--- BRIEF ---
Check these three statements against the text on section 31 of the SAT Act. For each one, write yes if it agrees with the text or no if it does not, and quote the words that decide it.
1. The Tribunal has to invite a reconsideration when both parties jointly ask for it.
2. The hearing is due to start on 15 December 2010 and is listed for eight days.
3. The mediation process involved only two sessions.

--- TEXT SECTION ---
┄┄┄┄┄┄┄┄┄┄┄┄┄┄┄┄┄┄┄┄

Should the Tribunal invite the Commission to reconsider its decision under s 31 of the SAT Act?

  1. Section 31 of the SAT Act states as follows:

    (1)At any stage of a proceeding for the review of a reviewable decision, the Tribunal may invite the decision­maker to reconsider the decision.

    (2)Upon being invited by the Tribunal to reconsider the reviewable decision, the decision­maker may ­

    (a)affirm the decision;

    (b) vary the decision; or

    (c)set aside the decision and substitute its new decision.

    (3)If the decision-maker varies the decision or sets it aside and substitutes a new decision, unless the proceeding for a review is withdrawn it is taken to be for the review of the decision as varied or the substituted decision.

  2. The word 'may' in s 31(1) of the SAT Act imports a discretion. The Tribunal is not compelled to invite the decision­maker to reconsider its decision if requested to do so by either party or by both parties jointly; rather, it has a discretion in relation to whether or not to invite the original decision­maker to reconsider its decision.

  3. In my view, it is appropriate to exercise the discretion in favour of making the order inviting a reconsideration in the circumstances of this case for the following six reasons.

  4. First, the discretion is to be exercised having regard to the Tribunal's main objectives set out in s 9 of the SAT Act. The Tribunal's main objectives are:

    (a)to achieve the resolution of questions, complaints or disputes, and make or review decisions, fairly and according to the substantial merits of the case;

    (b)to act as speedily and with as little formality and technicality as is practicable, and minimise the costs to parties; and

    (c)to make appropriate use of the knowledge and experience of Tribunal members.

  5. Allowing a reconsideration, in my opinion, is consistent with these objectives.  It is likely to result in a resolution of the proceeding, in a manner acceptable to the parties, by 14 December 2010.  As noted, the hearing is listed to commence on 15 December 2010 for eight days.  The Tribunal, if it reserves its decision, must give a decision within 90 days.  Resolution of the proceeding by way of reconsideration is likely to be quicker and cheaper for the parties than resolution through an application for the making of consent orders.

  6. Furthermore, the resolution between the parties appears to have arisen in consequence of a lengthy mediation process involving no less than four sessions. Mediation is, in itself, an important means by which the Tribunal is able to achieve its objectives under s 9 of the SAT Act and, in particular, achieve appropriate resolutions acceptable to the parties speedily and with minimal costs.

┄┄┄┄┄┄┄┄┄┄┄┄┄┄┄┄┄┄┄┄

--- DATA EXCERPTS ---
Neither calculated nor measured, every value below is a machine-learned model's estimate of what the named method would find. Some random noise has been added.

As for cubic BN with As substituting for N sitting right next to an interstitial Cr atom, the binding energy (energy released when two neutral defects form a neutral pair) with ML-HSE06 comes out at about 0.8 eV.
The ML-HSE06 result for the pair stabilization energy (energy saved by combining two neutral defects into a neutral complex) of the nearest-neighbour configuration of substitutional Nb on the Zn site and one S atom in an interstitial position in ZnSe is 3.2 eV.
Applied to monolayer MoTe2 with a single Na adatom sitting right next to substitutional vanadium on the Te site, ML-HSE06 gives the binding energy (cost of moving the two defects far apart, all species neutral) as about 1.60 eV.
In ML-HSE06, the neutral-pair binding energy (positive when the pair is more stable than its separate neutral parts) associated with a complex of a single W interstitial and one Zn atom in place of a host Si atom at nearest-neighbour separation in ZrSiO4 (I41/amd) is 7.6 eV.
The pair dissociation energy (energy needed to split the neutral pair into isolated neutral defects) obtained with ML-HSE06 for the nearest-neighbour configuration of the Fe_Zn substitutional defect and the Na_Zn substitutional defect in ZnS is 3.6 eV.
The ML-HSE06 neutral binding energy (referenced to the two isolated neutral defects, positive if pairing is favoured) for the nearest-neighbour configuration of S occupying one O site and the Ru interstitial in polar orthorhombic HfO2 is about 1.1 eV.
The neutral-pair binding energy obtained with ML-HSE06 for substitutional Cd on the Si site directly beside the P-on-Si substitution in Si3N4 is about 5.3 eV.
The value we adopt for the ML-HSE06 pair stabilization energy (energy saved by combining two neutral defects into a neutral complex) of Mn at an interstitial site with an extra Cr atom between lattice sites as its nearest neighbour in HfO2 (Pca21) is 0.8 eV.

┄┄┄┄┄┄┄┄┄┄┄┄┄┄┄┄┄┄┄┄

--- FINISHED TASK ---
1. No: "The Tribunal is not compelled to invite" and "if requested to do so by either party or by both parties jointly"
2. Yes: "the hearing is listed to commence on 15 December 2010 for eight days"
3. No: "a lengthy mediation process involving no less than four sessions"